In 1894 Constance Garnett, who translated the work into English, wrote the following in her translator’s preface: “One cannot of course anticipate that English people, slow as they are to be influenced by ideas, and instinctively distrustful of all that is logical, will take a leap in the dark and attempt to put Tolstoy’s theory of life into practice. But one may at least be sure that his destructive criticism of the present social and political regime will become a powerful force in the work of disintegration and social reconstruction which is going on around us.”
I have a little personal experience. My mother had a dear friend whose family were members of the aristocracy that was very close to the Czar and his family. As I was growing up in Joplin, Missouri where she then lived (both my mother and she have since passed), my mother had become her care-giver as she grew older and visited her regularly. The stories the lady told were confirmed by the memorabilia and antiques she had brought with her from Russia that were still in her possession. I met her once and she had great stories to tell of her childhood she seemed to vividly recall. Stories of her youth had always defined her. She had been in Saint Petersburg, Russia as a little girl and said she knew the Romanov girls quite well. One of my regrets is not returning to hear them because few if any were ever written down for history. It is our memories, that given the opportunity tell us of and take us to our past.
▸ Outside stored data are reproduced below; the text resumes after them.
Computed values

Q: What does PBEsol ΔSCF on r²SCAN geometries give for Ga-site Be (Be_Ga) in beta-gallium(III) oxide [C2/m] (charge -1, on the Ga site with 4 O at 1.84 to 1.87 Å, atom: Ga with 4 O at 1.83 to 1.87 Å, 2.9 Å from the defect) (remark: such values missed their lab check, which had only other elements)?
A: The Ga 2p BE shift referenced to the same crystallographic site in the pristine host is -0.40 eV and the Ga 2p core-level binding energy shift relative to the average over Ga sites in the perfect crystal is -0.33 eV.

Task: estimate the HSE06 result for Os on Si's site in alpha-quartz SiO2 [P3221] (net spin 2 μB at charge +2 and 1 μB at charge +1) (remark: the spin is unsure; such energies were too low in their lab check).
Answer: vertical optical emission energy, conduction band to defect, charge +2 before capture 5.53 eV and optical ionization energy (vertical) for hole detrapping from charge +2 2.29 eV

Q: What does PBE0-D3(BJ)//ωB97X-D3(BJ) give for the reaction HfCl₃(OSiH₃)(g) → HfCl₂(OSiH₃)(g) + Cl(g) (remark: not checked against measurements)?
A: The energy required to break the bond at T = 0 K is 5.23 eV.

Task: estimate the ωB97X-D3(BJ) result for gaseous SiMeCl (name: chloro(methyl)silicon).
Answer: Si–C interatomic distance 1.885 Å, Si–Cl interatomic distance 2.089 Å and C–Si–Cl angle 98 degrees

Task: estimate the RPBE ΔSCF on r²SCAN+rVV10 geometries result for an N atom (bonded to H and 2 C, and to Ru of the surface) of intact adsorbed HNEtMe on clean RuAl(110) slab (coverage 1.00 × 10¹⁴ cm⁻²) (remark: not checked against measurements).
Answer: core-level N 1s binding-energy shift (relative to N bonded to H and 2 C in gaseous HNEtMe, after adding the adsorbate-free surface's work function) 0.03 eV

Task: estimate the r²SCAN-D4//ωB97X-D3(BJ) result for the gas-phase silylation reaction RhCl(CO)₂ + Si₂Cl₆ → Rh(SiCl₃)(CO)₂ + SiCl₄ (remark: not checked against measurements).
Answer: enthalpy change from reactants to products at 298 K -72.9 kJ mol⁻¹

Q: What does ωB97M-V//ωB97X-D3(BJ) give for the splitting of B(SiH₃)₂⁺ in vacuum into neutral B(SiH₃) and the SiH₃ cation (remark: not checked against measurements; a structure keeps a stray imaginary mode)?
A: The energy of dissociation at 0 K is 4.08 eV.

Q: What does DD-r²SCAN give for Zr-site La (La_Zr) in monoclinic zirconium dioxide [P2₁/c] (most stable configuration of each charge state) (remark: not checked against measurements)?
A: The V_rel (q = -1, EF = VBM) is 13.9 Å³, the V_rel (q = -1, EF = CBM) is 13.6 Å³, the slope of defect formation energy vs. (001) biaxial tensile strain, charge state -1, Fermi level at VBM is -279 meV/% and the slope of defect formation energy vs. tensile strain, uniaxial stress along [100], charge -1, Fermi level at the valence band edge is -108 meV/%.

Task: estimate the HSE06 result for a Si atom (bonded to 3 N at 1.71 to 1.74 Å and 1 Si at 2.41 Å; 2.0 Å from the defect's centre; 0.7 Å into the amorphous Si3N4 from the interface at the N face (000-1) of Al0.25Ga0.75N) at an N vacancy (charge -1; 1.4 Å into the amorphous Si3N4 from the interface at the N face (000-1) of Al0.25Ga0.75N) in a stack of Si3N4 on the polar faces of Al0.25Ga0.75N (remark: one small model of the interface).
Answer: silicon partial atomic charge (IAO scheme, ground state) 1.15 e

Task: estimate the LAK + Boltzmann transport result for I4/mmm Al4Ca(100) with a flat, clean surface (primitive surface cell) (remark: the same calculation in r2SCAN missed its lab check on pure metals).
Answer: non-specularity 1 − p of electron scattering (0 if specular) 0.280, surface-scattering contribution to the resistivity–thickness product per surface, thick-film limit, averaged over current directions 16.81 μΩ cm nm, surface-scattering contribution to the resistivity–thickness product per surface, thick-film limit, current along [010] 10.43 μΩ cm nm, surface-scattering contribution to the resistivity–thickness product per surface, thick-film limit, current along [001] 23.21 μΩ cm nm, diffuse fraction (1 − p) for the unrelaxed atomic positions, 0 for mirror-like reflection 0.262 and resistivity increase due to surface scattering times film thickness, per surface, for thick films with specularity set to zero 60.03 μΩ cm nm

Q: What does r²SCAN-D4//ωB97X-D3(BJ) give for the gas-phase ion-pair formation e⁻ + iPr-amd → (CH3)2CHNC(CH3)N⁻ + iPr⁺ + e⁻ (parent molecule: the neutral radical of the N,N'-diisopropylacetamidinato ligand) (remark: not checked against measurements)?
A: The reaction threshold energy from thermochemistry at 0 K is 8.45 eV.

Q: What does RPBE give for the clean IrO₂(110) surface with an adsorbed Ir_2 cluster (adsorption only, no surface reaction) (remark: the same calculation in r2SCAN+rVV10 missed its lab check; the thin slab distorts)?
A: The energy of the heaped or upright form less the flat-lying form is 1.44 eV.

Q: What does B3LYP-D4/C-PCM give for the second transition state for In–N bond cleavage in In(OH)F(H₂O)-NHIn(OH)₂(H₂O) (InN cluster model) by HCl in aqueous solution (3 further explicit waters, etchant at 1 mol/L, its parts already together, a path on which the metal first binds the new group; at this point: In-N breaks)?
A: The internuclear distance of the scissile In–N bond to the leaving group is 3.160 Å and the imag. freq. (abs. value) is 125 cm^-1.

Q: What does PBEsol on r²SCAN geometries give for interstitial O (2.2 Å into the amorphous HfO2 from the electrode's outer plane; nearest its centre are O at 0.0 Å, Ta at 2.0 Å and Hf at 2.0 Å) in a stack of TaN(001)/a-HfO₂/TaN(001) stack with 4.8 extra O atoms per nm² (remark: atoms' shifts narrowly missed their lab check; one small model of the interface; the stack has a lower, rebuilt form)?
A: The defect-induced initial-state ΔEB(O 1s) for one atom at a distance of 2.6 Å from the defect center is 0.09 eV, the defect-induced initial-state ΔEB(N 1s) for one atom at a distance of 2.9 Å from the defect center is -0.20 eV, the defect-induced initial-state ΔEB(O 1s) for one atom at a distance of 2.9 Å from the defect center is 0.07 eV, the defect-induced initial-state ΔEB(N 1s) for one atom at a distance of 3.2 Å from the defect center is 0.06 eV, the defect-induced initial-state ΔEB(O 1s) for one atom at a distance of 3.3 Å from the defect center is -0.15 eV and the defect-induced initial-state ΔEB(Hf 4f) for one atom at a distance of 3.4 Å from the defect center is -0.24 eV.

Task: estimate the LAK on r²SCAN geometries result for an O atom (bonded to 1 In, 2 Ga and 1 Zn; to 1 In and 2 Ga without the defect; 3.95 Å from the defect) at an O vacancy holding one H (charge +1; as H on metal; the missing O was bonded to 1 In, 1 Ga and 1 Zn; nearest metals Ga at 1.7 Å, Zn at 1.9 Å, In at 2.9 Å, Zn at 3.5 Å and Ga at 3.5 Å) in amorphous In-Ga-Zn oxide (In:Ga:Zn = 1:2:1) (remark: such values missed their lab check; a learned potential made the glass; includes a lasting rearrangement of the glass).
Answer: ¹⁷O NMR quadrupolar coupling parameter C_Q 3.87 MHz

Q: What does r²SCAN give for As-site O in the core of the 90° As-core Shockley partial in cubic gallium arsenide (GaAs) [F4̄3m] (Burgers vector 1/6⟨112⟩, line along ⟨110⟩, glide plane (111), core structure: glide set, with the double-period reconstruction, one defect per 16.0 Å of line) (remark: this method missed its lab check in Si; includes the potential of a charged line, which depends on the cell)?
A: The defect–dislocation binding energy at midgap EF, q = -1 at the core and q = +1 in the bulk, positive for attraction is 2.09 eV and the binding energy to the dislocation in charge state -1 (positive = attractive) is 2.56 eV.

It is our remembering that takes us there that tell a greater story and the collective consciousness that along the way defines who we are yet to become. I do seem to have a recollection of asking her about the writer Tolstoy, and she recalled that everyone loved his writing because it returned them to the place they had always known and been. As though reliving their own history. Count Leo Tolstoy had been a respected member of the Russian aristocracy as well.
On another personal note, in high school I listened to shortwave radio as a hobby to stations all over the world. One of them was Radio Moscow. In 1967, they had a contest celebrating the fiftieth anniversary of the 1917 Russian revolution in which I entered an essay about the revolution. I was sixteen at the time. The connection to Tolstoy was that the powers that be of the revolution felt that regardless of his fame, thoughts and writing, it didn’t matter. As Count Tolstoy and his family had been major landowners, his influence needed to be diminished. Although in his later years and writing he expressed great regret about the historical benefits of the aristocracy of whom his own family had been members. His connection with Russia’s past contributed greatly to his writings not getting the attention they deserved over time.
It seems we are all simply like the strand of pearls – as if strung together looking for harmony… that universal historical consciousness I spoke of earlier. But yet, our own and others resistance overtakes us. After I no longer listened to shortwave when I began going to college, I continued getting mail for years at home from all over the world. The mailman would ask, “Who is this guy getting all this stuff”. My mom would laugh and say, “oh, that’s just my son”.